If you want something that may compete with hydrogen for annual storage, consider bulk thermal storage (using artificially injected heat, not naturally occurring heat). The thermal time constant of a very large object increases quadratically with radius, if everything is scaled proportionally, and can easily reach many years. This is why geothermal works at all -- there's plenty of heat stored in the near crust ready to be mined.
You're comparing using an existing reservoir for hydrogen to building a new reservoir for PHES. There similarly exist dry lake beds that could be used for water storage. But generally they're not in suitable locations, which is the same problem that salt mines will have.
You're also comparing hypothetical costs to historical costs. Hypothetical costs put out by industry are usually out by about an order of magnitude.
There's a reason that PHES is the only one with historical costs.
No, I was describing the cost of constructing a new hydrogen storage reservoir in a salt formation by solution mining. Of course existing natural gas storage caverns could be repurposed; that would be even cheaper.
These are not hypothetical costs. Construction of these caverns is state of the practice for natural gas storage.

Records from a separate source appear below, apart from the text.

Estimated by a model fitted to DFT

MgO (Fm-3m), Zr on Mg's site next to a vacancy of O
functional: estimated HSE06 hybrid DFT
remark: shallow levels aren't counted
trap level E_t − E_v (+4/+3): 1.61 eV

quartz (SiO2) (P3221, no. 154), Cu interstitial adjacent to a Mg-on-Si substitution
functional: ML-HSE06 hybrid DFT
remark: shallow levels aren't counted
trap level E_t − E_v (0/−1): 2.83 eV

wurtzite GaN (P63mc), vacancy of N next to a vacancy of N
functional: surrogate HSE06 hybrid DFT
remark: shallow levels aren't counted
trap level E_t − E_v (+4/+2): 0.1 eV

alpha-Al2O3 (R-3c, no. 167), Al vacancy adjacent to a Li-on-Al substitution
functional: ML-predicted HSE06 hybrid DFT
remark: shallow levels aren't counted
trap level E_t − E_v (0/−1): 1.61 eV

cubic BN, Cl interstitial adjacent to a Be-on-B substitution
functional: surrogate HSE06 hybrid DFT
remark: shallow levels aren't counted
trap level E_t − E_v (−1/−2): 4.9 eV

cubic CaF2 (Fm-3m, no. 225), F vacancy adjacent to a Sn-on-Ca substitution
functional: ML-predicted HSE06 hybrid DFT
remark: shallow levels aren't counted
trap level E_t − E_v (0/−1): 7.53 eV

α-SnO (P4/nmm), Al on Sn's site next to S on O's site
functional: estimated HSE06 hybrid DFT
remark: shallow levels aren't counted
trap level E_t − E_v (+1/0): 0.27 eV

monoclinic ordered Hf0.5Zr0.5O2 (Pc, no. 7), Cr interstitial adjacent to a Cr interstitial, atomically ordered alloy
functional: ML-predicted HSE06 hybrid DFT
remark: shallow levels aren't counted
trap level E_t − E_v (+6/+4): 1.61 eV

monoclinic ZrO2 (P21/c), Ga on Zr's site next to In on Zr's site
functional: ML-predicted HSE06 hybrid DFT
remark: shallow levels aren't counted
trap level E_t − E_v (0/−2): 1.38 eV

rutile SnO2 (P42/mnm, no. 136), N-on-O substitution adjacent to a N-on-O substitution
functional: ML-predicted HSE06 hybrid DFT
remark: shallow levels aren't counted
trap level E_t − E_v (+3/+2): 1.4 eV

rhombohedral perovskite AlLaO3, Li interstitial adjacent to a Ti-on-La substitution
functional: estimated HSE06 hybrid DFT
remark: shallow levels aren't counted
trap level E_t − E_v (+1/0): 4.33 eV

baddeleyite-type HfO2, N interstitial adjacent to a Si-on-O substitution
functional: estimated HSE06 hybrid DFT
remark: shallow levels aren't counted
trap level E_t − E_v (+3/+1): 2.78 eV

ZrSiO4 (I41/amd), Hf on Zr's site next to interstitial F
functional: ML-HSE06 hybrid DFT
remark: shallow levels aren't counted
trap level E_t − E_v (−1/−2): 6.34 eV

zinc-blende InP (F-43m), As on In's site next to Cl on P's site
functional: ML-HSE06 hybrid DFT
remark: shallow levels aren't counted
trap level E_t − E_v (+1/0): 1.13 eV

4H-SiC, Cu interstitial adjacent to the C vacancy
functional: estimated HSE06 hybrid DFT
remark: shallow levels aren't counted
trap level E_t − E_v (0/−1): 2.27 eV

zinc-blende GaAs (F-43m, no. 216), Be interstitial adjacent to an In-on-Ga substitution
functional: estimated HSE06 hybrid DFT
remark: shallow levels aren't counted
trap level E_t − E_v (+2/0): 1.02 eV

Vast volumes of gas are stored in these things, allowing steady production of natural gas and constrained pipeline capacity to serve seasonally unsteady consumption patterns.
The reason PHES is the only one with historical costs is that, historically, PHES has been used for diurnal storage, from the days when baseload plants were cheaper. There was never a market for long term storage via hydrogen (although some hydrogen storage has been constructed and used to help steady the hydrogen input to ammonia plants); why bother for the grid when just varying the use of fossil fuels would serve that function just as well?

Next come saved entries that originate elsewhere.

Rough figures, taken from calculations and perturbed at random

| Formula | Space group | System | Functional | Remark | Result |
|---|---|---|---|---|---|
| o-HfO2 | Pca21 | Y on the Hf sublattice next to C at a site normally held by O | approximate HSE06 | the host may rearrange around C_O–Y_Hf(+3) | transition level above valence band (+3/+1) 2.5 eV |
| rhombohedral YOF | - | vacancy-mediated Be_Y (V_Y partner) in charge state -4 | approximate r2SCAN | The guest and the vacancy have formal charges of one sign, so they may repel, and be kept together only by the definition; The lowest form's or the saddle's largest moves, in the smaller cell and then in HSE06, add up to over 0.8 Å, so HSE06's value is less sure | migration barrier (within the (0 0 1) plane) 2.7 eV |
| HfZrO4 | Pc | 1NN complex of Ti occupying one Hf site with N on the O sublattice, an ordered alloy | approximate HSE06 | the host may rearrange around N_O–Ti_Hf(+5); the host may rearrange around N_O(+7); N_O(+7) may not be converged; the host may rearrange around Ti_Hf(+2) | binding energy (positive if they attract) (Fermi level at the host's own trapped hole's level) 1.03 eV |
| monoclinic ZrO2 | - | La on the Zr sublattice adjacent to N substituting for O | approximate HSE06 | the host may rearrange around La_Zr–N_O(+5); La_Zr–N_O(+5) may not be converged | binding energy of the complex formed via La_Zr(0) + N_O(+5) → La_Zr–N_O(+5) 1.75 eV |
| SiGe, ordered as zinc blende (the real alloy is random) | - | P at a site normally held by Ge in the first coordination shell of Ga at a site normally held by Si | approximate HSE06 | - | fixed-charge binding energy (q = 0) 0.74 eV |
| Cu | Fm-3m | In migration by the vacancy mechanism, fcc, on Cu's site, paired with a vacancy of Cu | approximate r2SCAN | - | diffusion barrier (in all three dimensions) 0.9 eV |
| alpha-Al2O3 | R-3c | La on Al's site next to Si on Al's site | approximate HSE06 | - | energy lowering upon pairing, La_Al(0) + Si_Al(+1) → La_Al–Si_Al(+1) 0.56 eV |
| tetragonal SrTiO3 | - | Mg-on-Ti substitution as a nearest neighbour of one Nb atom in place of a host Ti atom | approximate HSE06 | sensitive to the host's soft mode; the perfect host can distort, which the reference lacks | stabilization energy of the pair in Mg_Ti(-2) + Nb_Ti(+1) → Mg_Ti–Nb_Ti(-1) -0.3 eV |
Machine-learned estimates follow: all values approximate what the named method would give, and none is a calculation or measurement. Some random noise has been added.

At the ML-predicted HSE06 level, the Eb for neutral pair from neutral constituents (positive if bound) for the F–C complex (FO–CO) in cuprite (cuprous oxide) is 2.4 eV.
[ML-predicted r2SCAN] The film-substrate work of separation (including relaxation, with the impurity remaining on the surface where it is more stable) for chromium(110) deposited over carbon at a dose of 4.8e14 cm^-2 on tantalum carbide (110) (remark: not checked against measurements) is 4.5 J/m^2.
The predicted bulk-to-interface transfer energy (dopant energy at the best interface site minus that in the semiconductor) for a single manganese interstitial sitting between the Sc₅Si₃ film and the germanium(100) surface (remark: an idealized interface), using ML-predicted r2SCAN, is -2.87 eV.
As for a complex of oxygen in an interstitial position and aluminum in an interstitial position (O<sub>i</sub>–Al<sub>i</sub>) in zinc-blende BN, the binding energy (neutral pair from neutral constituents, energy cost of separating the pair) with ML-predicted HSE06 comes out at 3.9 eV.
System: the phosphorus-on-Ge substitution at an interface site in the Ti₃Au/germanium(110) stack (remark: an idealized interface); functional: ML-predicted r2SCAN; interfacial segregation energy: -2.0 eV.
Within ML-predicted r²SCAN+rVV10, the interfacial work of separation for the indium(101)/rock salt-type tantalum nitride (110) stack with 1.4e15 atoms/cm² of chlorine between the layers (remark: this method has passed no lab check, and failed one on pairs that react) comes to about 2.0 J/m^2.
Modelling an interstitial platinum atom at the interface that silicon(100) forms with a-Sn₀.₆Zn₀.₄O₁.₆ (remark: an idealized interface; a learned potential made the glass) with ML-predicted r2SCAN, one finds that the dopant segregation energy is about -2.1 eV.
Next is a tantalum–platinum defect pair (Ta_i–Pt_i) in alpha-Al2O3, where ML-predicted HSE06 puts the binding energy of the complex for neutral pair from neutral constituents (positive = bound) at 3.12 eV.
In ML-predicted HSE06, the pair binding energy (neutral defects, isolated defects minus complex) associated with a pair made of a bismuth substitutional and platinum in an interstitial position (Bi(Ge)–Pt(i)) in Ge is 0.30 eV.
The stepwise interstitial binding energy that ML-predicted HSE06 assigns to interstitial carbon attached to a single P4V defect in α-germanium (remark: all defects neutral) is 1.3 eV.
Our ML-predicted HSE06 estimate of the interstitial detachment energy (cost of moving the added interstitial far from the cluster, all species neutral) for the defect in diamond-cubic Ge made by adding iron at an interstitial site to a complex of one vacancy and two Ga on adjoining lattice sites is 2.9 eV.

Rough figures, taken from calculations and perturbed at random

formula	symmetry	case	method	remark	result
wurtzite GaN	P63mc	S on N's site next to interstitial F	approximate HSE	the host may rearrange around S_N–F_i(+2); F_i can rearrange into a lower defect	binding energy (positive if they attract) (S_N(+1) + F_i(+1) → S_N–F_i(+2)) -0.12 eV
monoclinic ordered Hf0.5Zr0.5O2	No. 7	Hf-site Y neighboring Hf-site Ti (Y_Hf–Ti_Hf), modeled as an ordered alloy	approximate HSE	-	binding energy (positive if they attract) (Ti_Hf(-2) + Y_Hf(-1) → Ti_Hf–Y_Hf(-3)) -0.56 eV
Machine-learning estimates, not calculations

surrogate r2SCAN+rVV10 gives Ca(001) on NiGe(011) (MnP structure) (remark: this method has passed no lab check, and failed one on pairs that react) an ideal work of separation (W_sep) of 2.26 J m⁻².
surrogate r2SCAN+rVV10 predicts that Pm-3m ErMg(100) on Pnma NiGe(001) has a separation work of 3.37 J m⁻².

Surrogate-model predictions

According to surrogate HSE06, a substitutional Cd impurity at the C site adjacent to the Cr interstitial (Cd(C)–Cr(i)) in 4H-SiC has a binding energy (positive if they attract) (Cd_C(0) + Cr_i(+2) → Cd_C–Cr_i(+2)) of 1.55 eV. According to ML-estimated HSE06, S on N's site next to interstitial Cr in wurtzite GaN (P63mc) has a binding energy (positive if they attract) (S_N(+1) + Cr_i(+3) → S_N–Cr_i(+4)) of -1.78 eV. At the ML-predicted HSE06 level, W on Si's site next to interstitial Cu in diamond cubic Si (Fd-3m) shows a binding energy (positive if they attract) (Fermi level at the conduction band's bottom) of 0.79 eV. At the ML-estimated HSE06 level, a substitutional Ga impurity at the Si site adjacent to the N interstitial (Ga(Si)–N(i)) in alpha-quartz SiO2 (P3221, #154) shows a binding energy (positive if they attract) (Ga_Si(0) + N_i(+2) → Ga_Si–N_i(+2)) of 1.86 eV. According to ML-predicted HSE06, a substitutional S impurity at the O site adjacent to the N interstitial (S(O)–N(i)) in theta-Al2O3 has a binding energy (positive if they attract) (between neutral defects) of 0.19 eV. At the ML-HSE06 level, a substitutional Ca impurity at the Ga site adjacent to an As vacancy (Ca(Ga)–V(As)) in zinc-blende GaAs shows a binding energy (positive if they attract) (Ca_Ga(-1) + v_As(+1) → Ca_Ga–v_As(0)) of 1.2 eV. According to ML-predicted HSE06, a substitutional N impurity at the O site adjacent to a substitutional N impurity at the O site (N(O)–N(O)) in rutile SnO2 has a binding energy (positive if they attract) (N_O(0) + N_O(+2) → N_O–N_O(+2)) of 2.69 eV. At the ML-predicted HSE06 level, a substitutional Cu impurity at the Hf site adjacent to a substitutional Mo impurity at the Hf site (Cu(Hf)–Mo(Hf)) in monoclinic HfO2 shows a binding energy (positive if they attract) (Fermi level at mid-gap) of 1.25 eV.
Machine-learning estimates, not calculations

{"formula": "rutile GeO2", "case": "one As atom in place of a host O atom as a nearest neighbour of the C-on-O substitution", "xc": "ML-HSE06", "association energy for As_O(0) + C_O(0) → As_O–C_O(0) [eV]": 2.14}
{"formula": "cubic Sc2O3", "sg": "Ia-3", "case": "complex of La in place of one Sc atom and a Li atom at an interstitial site", "xc": "ML-HSE06", "pair binding energy (La_Sc(0) + Li_i(+1) → La_Sc–Li_i(+1)) [eV]": 0.06}
{"formula": "zinc-blende ZnSe", "case": "Si on Zn's site next to interstitial N", "xc": "ML-HSE06", "binding energy (positive if they attract) (between neutral defects) [eV]": 2.21}
{"formula": "zinc-blende SiGe", "case": "complex of a Cr_i interstitial and a Mn_i interstitial, an ordered alloy", "xc": "estimated HSE06", "remark": "shallow levels aren't counted", "thermodynamic charge transition level (+1/0) from the valence band [eV]": 0.92}
{"formula": "3C-SiC", "case": "S-on-C substitution next to an extra Cr atom between lattice sites", "xc": "ML-HSE06", "remark": "shallow levels aren't counted", "ε(+4/+3) above the valence band maximum [eV]": 0.21}
{"formula": "β-Si3N4", "sg": "P63/m", "case": "aluminum atom occupying a silicon site next to an aluminum atom occupying a silicon site", "xc": "estimated HSE06", "charge-neutral pair binding energy [eV]": 0.31}
{"formula": "InGaZnO4", "sg": "P2/m", "case": "substitutional B on the In sublattice paired with substitutional Y on the In sublattice, an ordered alloy", "xc": "estimated HSE06", "remark": "shallow levels aren't counted", "transition level above valence band (+1/0) [eV]": 0.47}
{"formula": "In0.5Ga0.5As, with In and Ga in alternate (001) planes (the real alloy is mostly random)", "case": "complex of the Cr interstitial and Hf at a site normally held by In at nearest-neighbour separation", "xc": "ML-predicted HSE06", "binding energy associated with Hf_In(+1) + Cr_i(+1) + e⁻ → Hf_In–Cr_i(+1) [eV]": -0.06}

Here's a presentation of a comprehensive NREL study from 2018, but I don't know the source of the numbers. It finds hydrogen and flexible generation (that is, natural gas turbines) are best for long duration storage. Notice the slides on page 13. PHS is way out of the running for the storage case being discussed here; it's not close.
Thanks. I mean it’s from 2018 and that is ancient history as far as storage costs are concerned. But yeah those $/kWh numbers for PHS are orders of magnitude higher. Thanks for the link, I’ll try to find the final study tomorrow
Which is exactly why PHES wins the cost comparison for annual storage. Open air water storage is ridiculously cheap compared to hydrogen storage.